How have courts interpreted "likely" in the context of aggravated assault?

California, United States of America


The following excerpt is from People v. Perry, C086531 (Cal. App. 2019):

The trial court instructed the jury on aggravated assault in the language of CALCRIM No. 875. Part of that instruction told the jury that to prove the crime, the People had to prove "[t]he force used was likely to produce great bodily injury." In this context, the term "likely" means " ' "probable or . . . more probable than not." ' " (People v. Russell (2005) 129 Cal.App.4th 776, 787.) Noting that "likely" can have other meanings, defendant contends the trial court had a duty sua sponte to define "likely" and erred to failing to do so. Defendant did not request amplification or clarification of this instruction at trial.

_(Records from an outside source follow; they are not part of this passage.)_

Computed values

decomposition IrCl(CO)3* → Ir(CO)3* + Cl* over Si-terminated IrSi(011), indexed with b < a < c by rev-vdW-DF2 (remark: this method puts whole depositions too far uphill) => reaction energy for separately adsorbed reactants and products -0.90 eV
α-aluminum oxide, Rh in an interstitial position (Rh_i), spin state with total moment 0 μB for defect charge +3 and 1 μB for defect charge +2, metastable form of the defect at charge +2 by DD-r2SCAN => mass-weighted displacement ΔQ between charge states +3 and +2 1.50 amu^½ Å, maximum atomic displacement between charge states +3 and +2 0.19 Å
Q³ α-cristobalite SiO2(101) surface (4.9 SiOH nm⁻²), band of the torsion of NH2 bonded to Hf (mixed with the motion of the slab's own bonds; one mode per cell) at the reacting site after the step O-HfCl3* + NH3 → O-HfCl2(NH2)* + HCl (earlier: HfCl4 binds at O-H and loses Cl as HCl), supercell cross-section 1.6 nm² by PBEsol (remark: not checked against measurements; the product may have lower forms; less sure, as it couples to atoms that were held; rough, from few k-points) => total in-plane IR intensity per cell (both components added) 14 km/mol
aqueous cleavage of the Si-O bond of Si(CH3)(OH)2-OSiH3 (a cluster model of a low-k organosilicate) by water (helped by H2PO4⁻), with 3 extra explicit water molecules and 1 M etchant, via an associative route by PBE0-D3(BJ)/SMD//B3LYP-D4 (remark: this method missed its lab check; in ωB97M-V/SMD it lies below a neighboring minimum, so is no barrier from that side) => ΔG‡(TS1) vs. separated reactants (Si–O formation + H transfer, 25 °C) 68.2 kJ mol⁻¹, Gibbs free energy ΔG at 25 °C of the second transition state, in which the Si–O bond breaks and H is transferred, referenced to infinitely separated reactants 77.4 kJ mol⁻¹
S substituting for Si at the (114)[1-10] symmetric tilt grain boundary in C11b MoSi2, substituting on the most open Si site, one solute atom per 0.81 nm² by r²SCAN (remark: not checked against measurements) => E_seg relative to a substitutional site in bulk MoSi2 (negative if bound) -1.34 eV
NiAs-type nickel bismuthide by r2SCAN+SOC (remark: not checked against measurements) => combined area of the spin-up and spin-down Fermi surfaces 30.4 Å⁻², mean Fermi velocity vF 6.57 ×10⁵ m/s, N(EF) 0.703 states/(eV atom)
Ge(100)-(2×1):Cl with one Cl per dimer atom, etch step (*Ge)2(*GeCl)GeCl + H2O(g) → (*Ge)2(*GeCl)Ge(OH) + HCl(g) (H2O replacing Cl), supercell cross-section 1.28 nm² by r2SCAN+rVV10 (remark: not checked against measurements) => E_ads = E(surface + reactant) − E(surface) − E(reactant) -0.59 eV, E(separated products) − E(separated reactants) 0.55 eV, final-state energy relative to the separated reactants (products still adsorbed) 0.25 eV, energy required to desorb the volatile reaction product 0.30 eV
bixbyite indium(III) oxide (Ia-3), Fe-on-In substitution (Fe_In), charge +2, spin 3/2, on the In site with 6 O at a mean 2.18 Å, about S6 symmetry, nucleus: In with 6 O at 2.17 to 2.23 Å, 5.07 Å from the atom with the most spin, mean of 6 alike by HSE06 (remark: the isotropic part lacks core polarization) => principal ¹¹⁵In hyperfine coupling constant of smallest magnitude 1.04 MHz, ¹¹⁵In A-tensor principal component (middle in magnitude) 1.10 MHz, largest-magnitude principal value of the ¹¹⁵In hyperfine tensor 1.45 MHz
amorphous HfO2 with 6.7 OH/nm², reaction Hf(NEtMe)4 → HfC12H32N4(H)* (in which the surface's O-H bond parts, with what it took from the surface in brackets; Hf(NEtMe)4 = tetrakis(ethylmethylamido)hafnium) at a full inhibitor layer of aniline (bound by aniline + OH* → C6H6N* + H2O; 4.2 per nm²), cell footprint 1.19 nm², gas pressure set to 10 Pa by transition-state theory on optB88-vdW//r2SCAN+rVV10 (remark: not checked against measurements; a product has no bond to the surface, and might desorb; a surface atom is drawn up, over an unknown barrier; an unconfirmed saddle; crowded by its periodic images; one patch of a glass that a learned potential made; the product can fall back, so it assumes a further step that takes 1 s; with estimated vibrations) => log10 of the site-normalised net rate (s⁻¹) at 150 °C, parallel reactions not considered -25.9, log10 of the site-normalised net rate (s⁻¹) at 250 °C, parallel reactions not considered -24.8, log10 of the site-normalised net rate (s⁻¹) at 350 °C, parallel reactions not considered -24.1
bare Mo(110), C atom (in CH3In; bonded to 3 H and In) of reacted InMe3 (split into CH3In (on Mo) and 2 × CH3 (on Mo)), coverage 0.89 per nm² by RPBE ΔSCF on r2SCAN+rVV10 geometries (remark: not checked against measurements; other products may be lower; a charge-transfer final state, so the main line may lie higher) => C 1s binding energy shift with respect to C bound to 3 H and one In in gaseous trimethylindium after addition of the adsorbate-free substrate's work function -1.24 eV
layer of Al adatoms on the Al/Sc-terminated (111) surface of Al3Sc, cell cross-section 1.16 nm^2 by optB88-vdW//rev-vdW-DF2 (remark: not checked against measurements; at best metastable in rev-vdW-DF2; lies above a mixture of thinner and denser layers in rev-vdW-DF2) => ΔEf per adsorbate at 15.5 nm^-2 vs. Al(s), mean -0.03 eV
gas-phase reaction Mo(OEt)6 → MoH(OEt)5 + MeCHO by PBE0-D3(BJ) (remark: not checked against measurements) => reaction enthalpy at 298 K 148.4 kJ mol⁻¹, entropy of reaction at 298 K and 1 bar 201 J/(mol K)
pristine Cu(111), Sn atom (in Br2Sn; bonded to 2 Br, and to 3 Cu of the surface) of reacted SnBr4 (split into Br2Sn (on Cu) and 2 × Br (on Cu)), coverage = 1.14/nm2 by r2SCAN ΔSCF on r2SCAN+rVV10 geometries (remark: not checked against measurements; other products may be lower) => EB(Sn 3d5/2) + Φ(adsorbate-free surface) − EB(Sn 3d5/2 of Sn bonded to 4 Br in gas-phase SnBr4) -3.91 eV, initial-state Sn 3d5/2 CLS vs Sn bonded to 4 Br in SnBr4(g), after adding Φ of the adsorbate-free surface -1.15 eV, relaxation contribution to the Sn 3d5/2 chemical shift relative to Sn bonded to 4 Br in the free SnBr4 molecule, after addition of the adsorbate-free substrate's work function -2.76 eV
orthorhombic Hf0.5Zr0.5O2(100) on amorphous SiO2, mean line of the regular O atoms inside the amorphous SiO2 in a stack by PBEsol on HSE06 geometries (remark: one small model of the interface; the alloy is an ordered stand-in) => spread (standard deviation) of initial-state 1s core-level shifts among oxygen atoms 0.16 eV
the gas-phase ion-pair formation e⁻ + TaO(NH2) → TaO⁺ + NH2⁻ + e⁻ by ωB97M-V//ωB97X-D3(BJ) (remark: not checked against measurements; spin-contaminated) => thermodynamic threshold energy at 0 K 11.44 eV
amorphous InGaZnO4 of low density (5.24 g/cm³), O atom (bonded to 1 In and 2 Ga; 2.57 Å from the defect) at an O vacancy holding two H (charge 0; as two H on metals; the missing O was bonded to 2 Ga and 1 Zn; nearest metals Ga at 1.7 Å, Ga at 1.9 Å, Zn at 3.4 Å, In at 3.9 Å and Ga at 4.1 Å) by r²SCAN (remark: such values missed their lab check; a learned potential made the glass) => ¹⁷O quadrupole coupling C_Q (eQV_zz/h) 6.12 MHz, η (EFG) 0.47
loss of one I atom from adsorbed SiH2I to the surface, forming SiH2* and I*, on Si-terminated Mo3Si(110) by optB88-vdW//rev-vdW-DF2 (remark: not checked against measurements) => reaction energy for separately adsorbed reactants and products -0.33 eV
hexagonal boron nitride, Ti in an interstitial position (Ti_i) by r2SCAN+rVV10 with HSE06 band edges (remark: a lower state may be missing) => highest stable charge state 2 e, minimum stable charge state -1 e
CH2NH2 adsorbate on γ-phase TiAl(110) with Al termination by RPBE//rev-vdW-DF2 (remark: the same calculation in rev-vdW-DF2 missed its lab check) => formation energy (gas-phase references: CH4, NH3, H2) 1.23 eV
the gas-phase dissociative ionization e⁻ + ZnCl(iPr-amd) → ZnCl + iPr-amd⁺ (rearranged) + 2 e⁻, iPr-amd: N,N'-diisopropylacetamidinato by PBE0-D3(BJ)//ωB97X-D3(BJ) (remark: not checked against measurements) => thermodynamic threshold energy at 0 K 9.26 eV
aqueous-phase rupture of the Si–O linkage by H2O in aluminum silicate modeled as the cluster Si(OH)3-OAl(OH)2(H2O), associative reaction in pure water with 3 more waters included explicitly by ωB97M-V/C-PCM//B3LYP-D4 (remark: this method missed its lab check; the change with temperature is unreliable; the metal has fewer neighbors than in many solids, so may react far more easily than its film; the metal may hold too few waters; forms with a further bridge, which can be much lower, were left out) => log10 of the Eyring rate constant per bond (s⁻¹) in pure water at 80 °C 0.2, log10 of the Eyring rate constant per bond (s⁻¹) in pure water at 160 °C 1.7
θ-CuGa2 (P4/mmm), r2SCAN structure by LAK => mean Fermi velocity vF 12.8 ×10⁵ m/s
Ge–Ge scission by F⁻ in aqueous media (germanium modeled as the Ge(GeH3)2(OH)–GeH3 cluster), 3 additional explicit water molecules, 1 M etchant, direct pathway without adduct formation by r2SCAN-D4/SMD//B3LYP-D4 (remark: this method missed its lab check; ωB97M-V's barriers for Ge and SiGe are far above those from measured etch rates) => ΔG‡ at 25 °C (maximum rise in G from the reactants or any prior minimum) 113.9 kJ mol⁻¹, lg(k/s⁻¹) per bond from Eyring theory at 25 °C and c(etchant) = 1 mol/L -7.2
diamond cubic silicon (Fd-3m), vacancy–Li complex (Vac_Si–Li_i), total spin moment of 3 μB in the 0 charge state and 2 μB in the -1 charge state by r²SCAN (remark: the spin is unsure; such values missed their lab check) => emission FWHM at 0 K for electron capture in charge state 0 0.05 eV, PL FWHM (0 K, hole capture, initial charge -1) 0.12 eV
sixth transition state in the aqueous oxidation of the Ga-As bond of GaCl2(H2O)-AsH2 (a cluster model of GaAs) by Br2, 3 further explicit waters, etchant at 1 mol/L, multistep oxidation; at this point: As-Br forms and H transfer by ωB97M-V/SMD//B3LYP-D4 => Wiberg bond order between the central Ga and the leaving As 0.69, q_IAO(central Ga) 0.62 e, IAO charge on the leaving As 0.82 e
GaN(10-10) with one NH2 on each surface Ga atom and one H on each surface N atom, surface N atom (bonded to H and Ga, and to Hf of the adsorbate; accepting an H bond from N, donating an H bond to N; level with the adsorbate-free surface's top heavy atom) beside the adsorbed product of the step N-H* + HfCl4 → N-HfCl3* + HCl, coverage = 1.01/nm2 by r2SCAN on r2SCAN+rVV10 geometries (remark: the product may have lower forms) => Bader charge on N in the ground state -1.53 e, Bader charge on N in the core-hole state, including the charge of the hole -1.32 e
gaseous CH3NC(CH3)N by ωB97M-V//ωB97X-D3(BJ) (remark: not checked against measurements) => adiabatic ionization potential with rearrangement of the cation 6.65 eV
cation-codoped polar orthorhombic Hf0.5Zr0.5O2 containing Al (6.25% of cation sites) and Ta (6.25% of cation sites), zero stress, one Hf14Zr14Al2Ta2O64 SQS supercell, coherent switching path through the t-phase by HSE06 on r2SCAN+rVV10 geometries (remark: the tetragonal structure is distorted) => computed E_gap (at the transition state) 5.42 eV
a single B adatom on bare TiN(100) by r2SCAN+rVV10 => dTS(ad–N), shortest, lowest-barrier hop 1.64 Å, height h at the TS of the most favorable hop, above the top atom of the clean surface 1.05 Å, net Bader charge at the saddle point of the lowest-energy hopping path 0.41 e, adatom spin moment magnitude (Hirshfeld) at the lowest-barrier hopping saddle point 0.00 μ_B
zinc-blende SiGe, Ta-on-Si substitution (Ta_Si), ordered alloy, total magnetic moment 1 μB for q = 0 and 2 μB for q = -1 by HSE06 (remark: such barriers missed their lab check, and real ones can be far lower) => classical barrier to electron trapping by the defect in charge state 0, from configuration-coordinate curves 1.51 eV, Marcus-theory energy barrier to electron capture, initial charge 0 1.47 eV
pair of neutral S and Ta atoms in vacuum, energies in the center-of-mass system, collision at zero impact parameter, lowest state found by scalar-relativistic Hartree-Fock (remark: not checked against measurements) => minimum internuclear distance at a collision energy of 1000 eV 0.578 Å, minimum internuclear distance at a collision energy of 3000 eV 0.4085 Å
gas-phase dissociative ionization e⁻ + Ni(CO)3(CNMe) → Ni(CO)2(CNMe)⁺ + CO + 2 e⁻, CNMe: methyl isocyanide by ωB97M-V//ωB97X-D3(BJ) (remark: not checked against measurements; far from the other functionals; the double hybrid and the other functionals disagree) => thermodynamic threshold energy at 0 K 7.47 eV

"The rules governing a trial court's obligation to give jury instructions without request by either party are well established. 'Even in the absence of a request, a trial court must instruct on general principles of law that are . . . necessary to the jury's understanding of the case.' [Citations.] That obligation comes into play when a statutory term 'does not have a plain, unambiguous meaning,' has a 'particular and restricted meaning' [citation], or has a technical meaning peculiar to the law or an area of law [citations]." (People v. Roberge (2003) 29 Cal.4th 979, 988.)